Ravensdown, Awatoto. Photo: Florence Charvin

Farmers are buying less fertiliser due to increasing costs and weather disruption, says Ravensdown chief executive Garry Diack.

Diack said the last 18 months for food and fibre production had been challenging. Along with the flooding, fuel costs, interest rates and volatile fertiliser prices had led to a significant drop in the volumes of fertiliser sales.

“Our projected sales volumes for this financial year are looking to be significantly down on the previous financial year, and it is unlikely that fertiliser demand will return to traditional levels in the immediate term.”

Ravensdown has reviewed its business model as a result, in order that it can continue to invest in its ability to support farmers and growers, he said.

“As a result, we are proposing a number of changes to our organisational structure and we have begun consulting with potentially impacted employees and their representatives. We anticipate any chances to be determined by the end of May.”

The company employs about 130 people in Hawke’s Bay. 

Despite the restructure, Diack said Ravensdown had a strong balance sheet. The review was designed to realign its operating model and capabilities to the new market and industry conditions.

The fertiliser company also suffered significant damage and disruption to its factory at Awatoto after the Tutaekuri River flooded and burst the stop bank protecting the industrial zone during Cyclone Gabrielle.
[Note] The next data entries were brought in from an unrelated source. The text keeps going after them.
Relaxed structures: P63/mmc Er(10-10) on P63mc AlN(11-20)

4 cells of Er(10-10) on 3 of AlN(11-20), with [0001] along [1-100]; the film is strained by +4.5% and −2.6% in the plane and −0.8% along its normal. The learned potential PET-MAD placed the film on the substrate, for up to three pairs of terminations. DFT then relaxed up to 6 Å on each side of the interface, with the rest of the substrate held and the rest of the film rigid, and the same atoms of each slab alone.

The interface (Al72Er32N72), relaxed in r2SCAN+rVV10:
176
Lattice="0 5.3721 0 -14.9154 0 0 0 0 43.2" pbc="T T F"
N -11.808 0.896 7.04
N -6.837 0.896 7.04
N -1.865 0.896 7.04
N -14.293 4.478 7.041
N -9.321 4.478 7.041
N -4.349 4.478 7.041
Al -10.046 0.734 7.211
Al -5.074 0.734 7.211
Al -0.102 0.734 7.211
Al -12.53 4.64 7.208
Al -7.559 4.64 7.208
Al -2.587 4.64 7.208
Al -12.428 1.804 8.523
Al -7.456 1.804 8.523
Al -2.484 1.804 8.523
Al -9.943 3.568 8.522
Al -4.971 3.568 8.522
Al 0.001 3.568 8.522
N -14.324 1.79 8.561
N -9.353 1.79 8.561
N -4.381 1.79 8.561
N -11.838 3.582 8.559
N -6.867 3.582 8.559
N -1.895 3.582 8.559
N -11.853 0.905 10.116
Al -9.953 0.891 10.135
N -6.881 0.905 10.116
Al -4.981 0.891 10.135
N -1.909 0.905 10.116
Al -0.009 0.891 10.135
N -14.338 4.468 10.116
Al -12.438 4.482 10.134
N -9.366 4.468 10.116
Al -7.466 4.482 10.134
N -4.395 4.468 10.116
Al -2.494 4.482 10.134
N -14.333 1.79 11.668
Al -12.438 1.794 11.671
N -9.361 1.79 11.668
Al -7.466 1.794 11.671
N -4.39 1.79 11.668
Al -2.494 1.794 11.671
N -11.848 3.582 11.668
Al -9.952 3.579 11.67
N -6.876 3.582 11.668
Al -4.98 3.579 11.67
N -1.904 3.582 11.668
Al -0.009 3.579 11.67
N -11.849 0.895 13.217
Al -9.952 0.895 13.217
N -6.878 0.895 13.217
Al -4.98 0.895 13.217
N -1.906 0.895 13.217
Al -0.008 0.895 13.217
N -14.335 4.477 13.217
Al -12.438 4.477 13.217
N -9.364 4.477 13.217
Al -7.466 4.477 13.217
N -4.392 4.477 13.217
Al -2.494 4.477 13.217
N -14.335 1.791 14.768
Al -12.438 1.791 14.768
N -9.364 1.791 14.768
Al -7.466 1.791 14.768
N -4.392 1.791 14.768
Al -2.494 1.791 14.768
N -11.849 3.581 14.768
Al -9.952 3.581 14.768
N -6.878 3.581 14.768
Al -4.98 3.581 14.768
N -1.906 3.581 14.768
Al -0.008 3.581 14.768
N -11.849 0.895 16.319
Al -9.952 0.895 16.319
N -6.878 0.895 16.319
Al -4.98 0.895 16.319
N -1.906 0.895 16.319
Al -0.008 0.895 16.319
N -14.335 4.477 16.319
Al -12.438 4.477 16.319
N -9.364 4.477 16.319
Al -7.466 4.477 16.319
N -4.392 4.477 16.319
Al -2.494 4.477 16.319
N -14.335 1.791 17.869
Al -12.438 1.791 17.869
N -9.364 1.791 17.869
Al -7.466 1.791 17.869
N -4.392 1.791 17.869
Al -2.494 1.791 17.869
N -11.849 3.581 17.869
Al -9.952 3.581 17.869
N -6.878 3.581 17.869
Al -4.98 3.581 17.869
N -1.906 3.581 17.869
Al -0.008 3.581 17.869
N -11.851 0.905 19.419
Al -9.953 0.895 19.41
N -6.871 0.897 19.423
Al -4.975 0.888 19.428
N -1.908 0.896 19.425
Al -0.009 0.894 19.43
N -14.329 4.476 19.423
Al -12.433 4.484 19.427
N -9.365 4.477 19.424
Al -7.466 4.478 19.43
N -4.393 4.467 19.419
Al -2.495 4.477 19.41
N -9.35 1.791 20.946
N -1.892 3.582 20.947
N -14.344 1.782 21
Al -12.449 1.813 20.957
Al -7.457 1.794 20.97
N -4.389 1.77 20.999
Al -2.49 1.796 20.975
N -11.847 3.602 20.998
Al -9.948 3.577 20.975
N -6.886 3.59 21.001
Al -4.991 3.559 20.958
Al 0.001 3.578 20.97
N -11.833 0.938 22.489
Al -9.946 0.892 22.476
N -6.857 0.901 22.529
N -1.911 0.9 22.542
N -4.376 4.434 22.49
N -14.315 4.473 22.529
N -9.368 4.473 22.541
Al -2.488 4.481 22.477
Al -4.962 0.85 22.57
Al -0.01 0.882 22.585
Al -12.42 4.522 22.57
Al -7.467 4.491 22.586
N -9.353 1.781 23.989
Al -12.389 1.914 24.005
Al -7.474 1.858 24.032
Al -4.931 3.458 24.007
Al -0.014 3.517 24.034
N -1.895 3.593 23.991
Al -2.511 1.865 24.073
Al -9.969 3.509 24.072
N -4.414 1.649 24.195
N -14.29 1.729 24.157
N -6.833 3.645 24.158
N -11.871 3.721 24.192
Er -9.992 0.473 25.743
Er -2.535 4.904 25.743
Er -13.62 0.145 25.832
Er -6.153 5.238 25.828
Er -11.709 2.991 26.648
Er -4.248 2.39 26.655
Er -0.676 2.498 26.712
Er -8.132 2.885 26.707
Er -11.779 0.112 28.824
Er -8.089 0.095 28.788
Er -4.321 5.271 28.825
Er -0.634 5.29 28.791
Er -2.455 2.636 29.722
Er -13.678 2.696 29.657
Er -9.912 2.748 29.719
Er -6.221 2.689 29.656
Er -13.661 0.006 31.817
Er -9.932 0.006 31.817
Er -6.203 0.006 31.817
Er -2.475 0.006 31.817
Er -11.797 2.693 32.838
Er -8.068 2.693 32.838
Er -4.339 2.693 32.838
Er -0.61 2.693 32.838
Er -11.805 0.004 34.847
Er -8.076 0.004 34.847
Er -4.347 0.004 34.847
Er -0.618 0.004 34.847
Er -13.667 2.694 35.927
Er -9.938 2.694 35.927
Er -6.209 2.694 35.927
Er -2.481 2.694 35.927

The strained slab of P63/mmc Er(10-10) alone (Er32), relaxed in r2SCAN+rVV10:
32
Lattice="0 5.3721 0 -14.9154 0 0 0 0 24" pbc="T T F"
Er -13.663 0.013 7.016
Er -9.934 0.013 7.015
Er -6.205 0.013 7.015
Er -2.477 0.013 7.015
Er -11.799 2.699 8.081
Er -8.07 2.699 8.081
Er -4.341 2.699 8.081
Er -0.612 2.699 8.081
Er -11.798 0.013 9.957
Er -8.07 0.013 9.957
Er -4.34 0.013 9.957
Er -0.612 0.013 9.957
Er -13.663 2.699 10.972
Er -9.934 2.699 10.973
Er -6.205 2.699 10.972
Er -2.476 2.7 10.973
Er -13.66 0.014 13.107
Er -9.931 0.014 13.107
Er -6.203 0.014 13.107
Er -2.474 0.014 13.107
Er -11.796 2.701 14.129
Er -8.067 2.701 14.129
Er -4.338 2.701 14.129
Er -0.61 2.701 14.129
Er -11.804 0.012 16.138
Er -8.075 0.012 16.138
Er -4.346 0.012 16.138
Er -0.617 0.012 16.138
Er -13.666 2.701 17.218
Er -9.937 2.701 17.218
Er -6.209 2.701 17.218
Er -2.48 2.701 17.218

The site is the largest superphosphate factory in the country. 

Diack said the flood damage was not a contributing factor in the restructure and the company was actively planning to resume manufacturing at the site in the near future.

The shipping schedule showed that two fertiliser shipments were received at Napier Port last week, confirmed as headed for Ravensdown in the gear up to resuming production after site rejuvenation.

“We remain committed to the region as a significant employer and partner,” he said.